## TASK TO COMPLETE
Copy each line from the listing below where the word "without" shows up.

## INPUT

• • • • •

a collision-limit estimate on PBE0-D3(BJ) predicts that the gas-phase reaction [Cu(iPr-amd)]2 → 2 Cu(iPr-amd) (iPr-amd: N,N'-diisopropylacetamidinato) (remark: not checked against measurements; the functionals disagree widely) has a log10 of the upper limit to the high-pressure-limit rate constant (s⁻¹) at 200 °C of -22.9, a log10 of the upper limit to the high-pressure-limit rate constant (s⁻¹) at 300 °C of -15.1 and a log10 of the upper limit to the high-pressure-limit rate constant (s⁻¹) at 400 °C of -9.6. a collision-limit estimate on CCSD(T)//PBE0-D3(BJ) gives the gas-phase reaction SbCl3(py) → SbCl3 + pyridine (py: pyridine) (remark: not checked against measurements) a log10 of the upper limit to the high-pressure-limit rate constant (s⁻¹) at 200 °C of 12.6. a collision-limit estimate on ωB97M(2)//PBE0-D3(BJ) predicts that the gas-phase reaction SeMe(NHMe) → SeMe + NHMe (remark: not checked against measurements) has a log10 of the upper limit to the high-pressure-limit rate constant (s⁻¹) at 200 °C of -6.7, a log10 of the upper limit to the high-pressure-limit rate constant (s⁻¹) at 300 °C of -2.3 and a log10 of the upper limit to the high-pressure-limit rate constant (s⁻¹) at 400 °C of 0.7. a collision-limit estimate on PBE0-D3(BJ) predicts that the gas-phase reaction [Ba(OEt)2]2 → 2 Ba(OEt)2 (remark: not checked against measurements) has a log10 of the upper limit to the high-pressure-limit rate constant (s⁻¹) at 200 °C of -1.1, a log10 of the upper limit to the high-pressure-limit rate constant (s⁻¹) at 300 °C of 2.7 and a log10 of the upper limit to the high-pressure-limit rate constant (s⁻¹) at 400 °C of 5.3. a collision-limit estimate on ωB97M-V//PBE0-D3(BJ) predicts that the gas-phase reaction IrCl4 → IrCl3 + Cl (remark: not checked against measurements; a ground state's spin is unsure) has a log10 of the upper limit to the high-pressure-limit rate constant (s⁻¹) at 200 °C of -6.3, a log10 of the upper limit to the high-pressure-limit rate constant (s⁻¹) at 300 °C of -2.2 and a log10 of the upper limit to the high-pressure-limit rate constant (s⁻¹) at 400 °C of 0.6. a collision-limit estimate on ωB97M-V//PBE0-D3(BJ) gives the gas-phase reaction Ti(hmds)(OMe)3 → Ti(OMe)3 + hmds (hmds: bis(trimethylsilyl)amido) (remark: not checked against measurements; unsure, as CCSD(T) disagrees) a log10 of the upper limit to the high-pressure-limit rate constant (s⁻¹) at 200 °C of -16.8, a log10 of the upper limit to the high-pressure-limit rate constant (s⁻¹) at 300 °C of -9.8 and a log10 of the upper limit to the high-pressure-limit rate constant (s⁻¹) at 400 °C of -5.0. a collision-limit estimate on PBE0-D3(BJ) predicts that the gas-phase reaction Zn(iPr-amd)2 → Zn(iPr-amd) + iPr-amd (iPr-amd: N,N'-diisopropylacetamidinato) (remark: not checked against measurements) has a log10 of the upper limit to the high-pressure-limit rate constant (s⁻¹) at 200 °C of -18.9, a log10 of the upper limit to the high-pressure-limit rate constant (s⁻¹) at 300 °C of -11.8 and a log10 of the upper limit to the high-pressure-limit rate constant (s⁻¹) at 400 °C of -6.8. a collision-limit estimate on r2SCAN-D4//PBE0-D3(BJ) predicts that the gas-phase reaction La(NCO)3 → La(NCO)2 + NCO (remark: not checked against measurements) has a log10 of the upper limit to the high-pressure-limit rate constant (s⁻¹) at 200 °C of -36.0, a log10 of the upper limit to the high-pressure-limit rate constant (s⁻¹) at 300 °C of -26.5 and a log10 of the upper limit to the high-pressure-limit rate constant (s⁻¹) at 400 °C of -19.8.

DFT results

formula; symmetry; system; functional; remark; highest phonon wavenumber at q = 0 (without LO–TO splitting) [cm-1]; measured
Co1 Fe1 Rh1 Si1; F-43m; +2% uniaxial strain along [001]; PBEsol; without LO-TO splitting; 295; -
Ca2 Rh3; Immm; -; PBEsol; without LO-TO splitting; 263; -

• • • • •

## ANSWER TO THIS TASK
formula; symmetry; system; functional; remark; highest phonon wavenumber at q = 0 (without LO–TO splitting) [cm-1]; measured
Co1 Fe1 Rh1 Si1; F-43m; +2% uniaxial strain along [001]; PBEsol; without LO-TO splitting; 295; -
Ca2 Rh3; Immm; -; PBEsol; without LO-TO splitting; 263; -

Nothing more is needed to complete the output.